**** EXCERPT ****

Is there a way to set different PHP settings for small wikipedias than for
large ones, though?
InitializeSettings.php can take wiki names directly, or any of the dblists from the operations/mediawiki-config repo root (s* and small/medium/large would be the helpful ones here).
- whenever we display geometric means, we weight by sampling rate (exp(sum(sampling_rate
- ln(value)) / sum(sampling_rate)) instead of exp(avg(ln(value))))
I don't follow the logic here. Like percentiles, averages should be unaffected by sampling, geometric or not.
Assume we have 10 duration logs with 1 sec time and 10 with 2 sec; the (arithmetic) mean is 1.5 sec. If the second group is sampled 1:10, and we take the average of that, that would give 1.1 sec; our one sample from the second group really represents 10 events, but only has the weight of one. The same logic should hold for geometric means.
I think averages would be unaffected by *uniform* sampling; but we are not doing uniform sampling here; even if we are only doing per-wiki sampling, we might need to aggregate data from differently sampled groups for a cross-wiki comparison chart, for example.
(I suspect percentiles would be affected by non-uniform sampling as well, but I don't really have an idea how.)

****

TASK BRIEF: In the excerpt, why does the reply hold that averages must be weighted by sampling rate, even though averages would be unaffected by uniform sampling?

**** INFORMATION SHOWN ****

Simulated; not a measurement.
{"formula": "U2Co3Ge", "space_group": "P6_3/mmc", "property": "optical response and colour of a metal", "method": {"name": "r²SCAN", "program": "dft", "known_error": "In our tests on 21 metals, its reflectance near 633 nm missed the measured one by 4 percentage points in the median, but by 19 to 28 in copper, TiN and AuAl₂, and in an earlier test by 38 in VN."}, "notes": ["The spectrum is that of independent particles, without local fields or spin–orbit coupling. The free electrons' damping isn't calculated, but taken as 0.1 eV. The transitions between bands are smeared by 0.1 eV, and their lifetimes, which would smooth peaks and dips, are left out.", "A reflectance is a flat surface's at normal incidence, and the colour is that of its mirror reflection in daylight. They and ε are means over polarisations. The film is free-standing and has that mean ε, and the sunlight is AM1.5G. The sphere is far smaller than the wavelength, and a value for a range is a mean over photon energy.", "These are the figures of the magnetic order that is given, and can change much with that order. The plasma energy and colour can be far off if the moments are false. Correlation, which makes the electrons of a narrow f band heavier, is left out, so the real plasma energies are probably lower. r²SCAN misplaces the f levels of uranium, so the transitions from or to them are unreliable.", "The lowest plasmon is taken as the first energy at which ε₁ rises through zero with an ε₂ under 2, or under 5 if that zero is sharp. The strongest peak of energy loss can lie far higher. Over 8 eV ε₁ often grazes zero, so the plasmon can be many eV wide, and another zero could have counted. Its energy hasn't been tested against measurement.", "The remaining notes are on the crystal's structure and ground state.", "A partly filled 5f shell has several states in r²SCAN, and a calculation can end in one that is up to 0.1 eV per atom above the lowest, with another gap and another ranking of the magnetic orders. In our tests, r²SCAN's volumes for metals with moments on uranium ran from 4% too small to 7% too large.", "DFT can miss strong correlation in the 5f bands of uranium, so the real states at the Fermi level may be quite different.", "r²SCAN can give a metal moments that are too large, or that the real one lacks, and can choose the wrong order."], "caution": "The crystal's structure or ground state is in some doubt; see the notes after the results.", "structure": {"cell": {"a": 5.196, "c": 7.469}, "sites": [["U", "4f", "1/3", "2/3", 0.0751], ["Co", "6h", 0.8289, 0.6578, 0.25], ["Ge", "2a", 0, 0, 0]], "relaxed_in": "r²SCAN", "starting_structure": "a calculated one from the Materials Project"}, "values": {"unscreened_plasma_energy_of_free_electrons_eV": 2.8, "least_unscreened_plasma_energy_over_polarisations_eV": 2.09, "polarisation_of_plasmon_and_onset": "along c", "lowest_plasmon_eV": 17.31, "interband_onset_eV": null, "reflectance_percent": {"450 nm": 57, "550 nm": 60, "633 nm": 63, "650 nm": 63}, "permittivity_at_633_nm": {"ε1": 1.2, "ε2": 38}, "interband_ε2": {"0.5 eV": 56, "0.75 eV": 45, "1 eV": 47, "1.25 eV": 46, "1.5 eV": 42, "2 eV": 36, "3 eV": 22, "5 eV": 11}, "colour_CIELAB": {"L*": 82, "a*": 1, "b*": 3, "C*": 3}, "sunlight_absorbed_by_an_opaque_piece_percent": 38, "daylight_through_a_10_nm_film_percent": 13, "width_of_hyperbolic_range_eV": 0.0, "absorption_of_a_small_sphere_in_water_um2_per_um3": {"400 to 700 nm": 9.6, "700 to 1350 nm": 2.8}, "mean_interband_ε2_from_800_to_2500_nm": 46}, "ground_state": {"method": "r²SCAN", "program": "dft", "energy_above_hull_meV_per_atom": 0, "magnetic_order": "antiferromagnetic", "kind_of_order_is_decided_in_this_method": false}, "notes_on_the_results": {"notes": ["The free electrons' plasma energy is 2.80 eV (2.1 across c and 3.8 along c). The plasmon is given for light polarised along c, where the crystal conducts best. That polarisation's ε₁ first rises through zero at 0.70 eV, but with an ε₂ of 60 that is too damped to count as a plasmon. The lowest zero that is sharp, or has little loss, is the plasmon at 17.31 eV.", "For light polarised along c, the ε₂ of the transitions between bands is already over 1 at 0.3 eV, the lowest energy that is looked at, so no onset is given. A clear window, in which it stays under 1 just above the plasmon, is looked for only where the plasmon lies under 5 eV.", "At 633 nm, by axis, ε is 3.5 + 39i across c and −3.5 + 36i along c.", "The absorption of a small sphere of it in water has no strong, clear peak between 0.5 and 5 eV, but rises to 49 μm² per μm³ by 5 eV. The sphere's plasmon needs ε₁ near −3.5 and a small ε₂.", "From 1.80 eV to 2.45 eV, ε₁ is negative for one polarisation and positive for another, and that is the widest of several such stretches. But to count as hyperbolic it has to be larger in size than ε₂ in both, and no such range is 0.05 eV wide. Within that stretch it comes nearest at 1.95 eV, where ε is 3.9 + 40i across c and −3.3 + 36i along c.", "The remaining notes are on the crystal's structure and ground state.", "The ground state's moments on uranium are the spins alone, without the orbital moments that spin–orbit coupling brings. The real moments on uranium, and their order, may be quite different, and in many such metals they vanish.", "The magnetic order is undecided, since the lowest states are too close to rank with confidence.", "Against the structure on which the magnetic orders were first compared, the lowest one's relaxation strains the crystal by up to 1.1% and shifts atoms by up to 0.08 Å."]}, "run_times": {"this_property": ["r²SCAN single point with independent-particle optics (12 atoms, 700 k-points, 132 empty bands, spin-polarised): 35 min on 32 vCPUs (AMD EPYC)."]}}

****

YOUR RESPONSE: The sampling is not uniform. Data from differently sampled groups may need to be aggregated, for example for a cross-wiki comparison chart. Without weighting, a sample from a group sampled 1:10 counts as one event even though it represents ten, so 10 one-second logs plus one sample of 10 two-second logs average 1.1 seconds instead of the true 1.5.